** EXERCISE **
Using the article on the Princeton school board's agreement with Cranbury, please state why Debbie Bronfeld voted no on the contract.

** SELECTED EXTRACT **
※ ※ ※

Princeton School Board approves controversial 10-year deal with Cranbury

Cranbury residents will be able to send their kids to Princeton High School until at least 2030.

The school board for the Princeton Public Schools voted on Tuesday night to approve a controversial new 10-year sending and receiving agreement with Cranbury despite the fact that many Princeton residents still have questions about the deal and some had asked the board to delay making a decision.

At about 10:30 p.m. on Tuesday night, the board voted to approve the contract. Board member Debbie Bronfeld voted no because she wanted the term of the contract to be reduced to five years. Board member Dafna Kendal abstained, saying she still had questions about some items in the contract. Board member Michele Tuck-Ponder also abstained. She had asked the board to hold off on approving the contract. She made a motion to table the contract vote but didn’t receive a second.

“I just received the contract yesterday and there was no sufficient time to review it. I don’t know anyone who signs a contract without reading it,” she said. “With all respect to Cranbury, if we don’t sign this or we don’t approve this contract this evening, nothing changes. Cranbury student will continue to be enrolled at Princeton High School. This will give us time to discuss it going forward and then we can decide whether to terminate or extend.”

Tuck-Ponder also said the discussion about the agreement has muddied the waters regarding the $129 million bond referendum. “It is a big issue for the community from a financial standpoint,” she said. “We need to be clear and discuss it in a transparent fashion and answer the questions of our constituents.”

※ ※ ※

** RECORDS **
Calculated properties

hexagonal Ti₅Si₃
functional: DFT (r2SCAN)
density: 4.38 g/cm³
energy above competing phases: -38 meV/atom
cohesive energy: 5.47 eV/atom
states at Fermi level: 0.49 per eV per atom
measured: density = 4.32 g/cm³ (pycnometry)

Li₂HgGeO₄ [No. 121]
functional: AMSET without the carriers' screening of phonons (r2SCAN's bands fitted to HSE06's, with spin-orbit coupling)
mobility of electrons at 600 K by AMSET: 17 cm²/(V s)
peak power factor with electrons at 600 K by AMSET: 1.9 μW/(cm K²)
Seebeck coefficient with 10¹⁹ electrons per cm³ at 600 K by AMSET: -238 μV/K
peak figure of merit with electrons at 600 K for an assumed lattice: 0.10
mobility of electrons at 600 K by AMSET along the second-best axis: 17 cm²/(V s)
rate at which polar phonons scatter electrons in the pure crystal at 600 K: 288.8 per ps

LiTl4F5 [I4/m]
functional: r2SCAN+rVV10
shear modulus: 15 GPa
Young's modulus: 39 GPa

Fe₂GeO₄ [No. 227], temperature: 300, grain: 1
functional: Boltzmann equation in the hybrid HSE06
remark: without scattering by spins, k-mesh untested
mean lattice thermal conductivity at 300 K by the Boltzmann equation in HSE06: 11.50 W/(m K)
lattice thermal conductivity in its worst direction at 300 K by the Boltzmann equation in HSE06: 10.76 W/(m K)
ratio of the best direction's lattice thermal conductivity to the worst's at 300 K by the Boltzmann equation in HSE06: 1.10
mean lattice thermal conductivity in grains of 1 nm at 300 K by the Boltzmann equation in HSE06: 1.51 W/(m K)

Y₂O₂Te (201) [No. 15]
functional: DFT (r2SCAN)
surface energy: 0.86 J/m2

Ta4N5 [I4/m], (001) surface
functional: DFT (PBEsol)
work function: 3.14 eV

Hf2NiAs [P21/m], (10-1) surface, no spin
functional: r2SCAN+rVV10
work function: 4.31 eV

Ag2ZrTeO6 [R-3]
functional: DFT (r2SCAN)
density: 7.18 g/cm³
energy above competing phases: 3 meV/atom
cohesive energy: 4.66 eV/atom

Ti₃GeO₈ [No. 10]
functional: hybrid DFT (HSE06)
static dielectric constant: 113.6

Lu₃CuGeSe₇ [No. 173]
functional: r2SCAN+rVV10
lattice thermal conductivity in its best direction at 300 K by the Boltzmann equation in r2SCAN: 1.01 W/(m K)

antiperovskite Mn4N [Pm-3m]
functional: DFT (r2SCAN)
shear modulus: 92 GPa
Young's modulus: 224 GPa

Sr2PrInTe5 [Cmc21]
functional: r2SCAN+rVV10
formation energy: -1.49 eV/atom

CaBi₂Se₄ (calcium bismuth selenide) [No. 62], temperature: 300
functional: DFT (r2SCAN)
lattice thermal conductivity in its best direction at 300 K by the Boltzmann equation in r2SCAN: 0.91 W/(m K)
mean lattice thermal conductivity with one isotope of each element at 300 K by the Boltzmann equation in r2SCAN: 0.65 W/(m K)
share of the heat-carrying phonons' scattering that is by four-phonon collisions at 300 K by the Boltzmann equation in r2SCAN: 9.3 %
free path beyond which half of the heat is carried at 300 K by the Boltzmann equation in r2SCAN: 5.4 nm
lattice thermal conductivity along a at 300 K by the Boltzmann equation in r2SCAN: 0.51 W/(m K)
lattice thermal conductivity along b at 300 K by the Boltzmann equation in r2SCAN: 0.91 W/(m K)

Ni₅Al₂Ge (nickel aluminum germanide) [No. 65]
functional: DFT (r2SCAN)
formation energy: -0.46 eV/atom

Sc₄Cr₂O₉ (scandium chromium oxide) [No. 165], (011̄2) surface
functional: DFT (r2SCAN)
ionization potential: 4.39 eV

Mg2PN3 [Cmc21]
functional: G0W0 from r2SCAN
computed least direct gap by G0W0 with spin-orbit coupling: 6.60 eV
computed excess of the least direct gap over the band gap by G0W0 with spin-orbit coupling: 0.77 eV

Ag₂MoO₄ (silver molybdenum oxide) [No. 227]
functional: DFT (r2SCAN)
formation energy: -1.32 eV/atom
measured: formation enthalpy = -1.241 eV/atom

As₂Te₂Se [No. 166]
functional: HSE06+D3
volume: 24.7 Å³/atom

AgPbSbS3 [P21/c]
functional: DFT (r2SCAN)
bulk modulus: 32 GPa

Na₂ZrTeO₆ (100) [No. 14]
functional: DFT (r2SCAN)
surface energy: 1.41 J/m2

Cs₂MnTe₂ (cesium manganese telluride) [No. 72]
functional: r2SCAN+rVV10
density: 4.47 g/cm³
energy above competing phases: -33 meV/atom
cohesive energy: 3.12 eV/atom

MgZn2BeO4 [I-42m]
functional: Boltzmann equation in r2SCAN
share of the lattice thermal conductivity that is tunnelling between modes at 300 K by the Boltzmann equation in r2SCAN: 1.12 %
ratio of the best direction's lattice thermal conductivity to the worst's at 300 K by the Boltzmann equation in r2SCAN: 1.15
lattice thermal conductivity in its worst direction at 300 K by the Boltzmann equation in r2SCAN: 26.21 W/(m K)
mean width of the phonons, as a share of their frequency, at 300 K by the Boltzmann equation in r2SCAN: 0.72 %
mean lattice thermal conductivity at 300 K by the Boltzmann equation in r2SCAN: 28.88 W/(m K)
mean lattice thermal conductivity in r2SCAN at 300 K in grains of 20 nm: 8.09 W/(m K)

Zr₂B (zirconium boride) [No. 166]
functional: DFT (r2SCAN)
formation energy: -0.50 eV/atom

TlCuTiS3 [Cmc21]
functional: hybrid DFT (HSE06)
computed least direct gap: 1.32 eV

MgCoZr(PO₄)₃ [No. 161]
functional: r2SCAN+U
bulk modulus: 114 GPa

intermetallic SrCdIn₄ [No. 63]
functional: DFT (r2SCAN)
volume: 27.4 Å³/atom

CaBi₂O₆ (calcium bismuth oxide) [No. 162]
functional: hybrid DFT (HSE06)
magnetic moment: 0.00 μB/atom

Y2V3O9 [P21]
functional: r2SCAN+U with the gap of HSE06, with independent particles
film's extinction coefficient k at 248 nm: 0.86
film's refractive index n at 248 nm: 2.81

Ba₄ZrO₆ (barium zirconium oxide) [No. 167], (123̄2) surface
functional: DFT (r2SCAN)
surface energy: 0.75 J/m2

intermetallic Mg₂Pt₂Ga [No. 71]
functional: G0W0 from r2SCAN
lifetime of electrons at 2 eV by G0W0: 7.1 fs
inelastic mean free path of electrons at 2 eV by G0W0: 6.4 nm
inelastic mean free path of electrons at 5 eV by G0W0: 2.3 nm
lifetime of holes at 2 eV by G0W0: 12.4 fs
inelastic mean free path of holes at 2 eV by G0W0: 5.6 nm

SrZnFe(PO₄)₂ [No. 2]
functional: Boltzmann equation in r2SCAN+U
remark: without scattering by spins
ratio of the best direction's lattice thermal conductivity to the worst's at 300 K by the Boltzmann equation in r2SCAN+U: 1.28
lattice thermal conductivity in r2SCAN+U at 300 K in the worst direction: 2.01 W/(m K)
mean lattice thermal conductivity at 300 K by the Boltzmann equation in r2SCAN+U: 2.32 W/(m K)

Zn2BeO3 [Imm2]
functional: DFT (r2SCAN)
magnetic moment: 0.00 μB/atom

※ ※ ※

** EXERCISE ANSWER **
She wanted the term of the contract to be reduced to five years.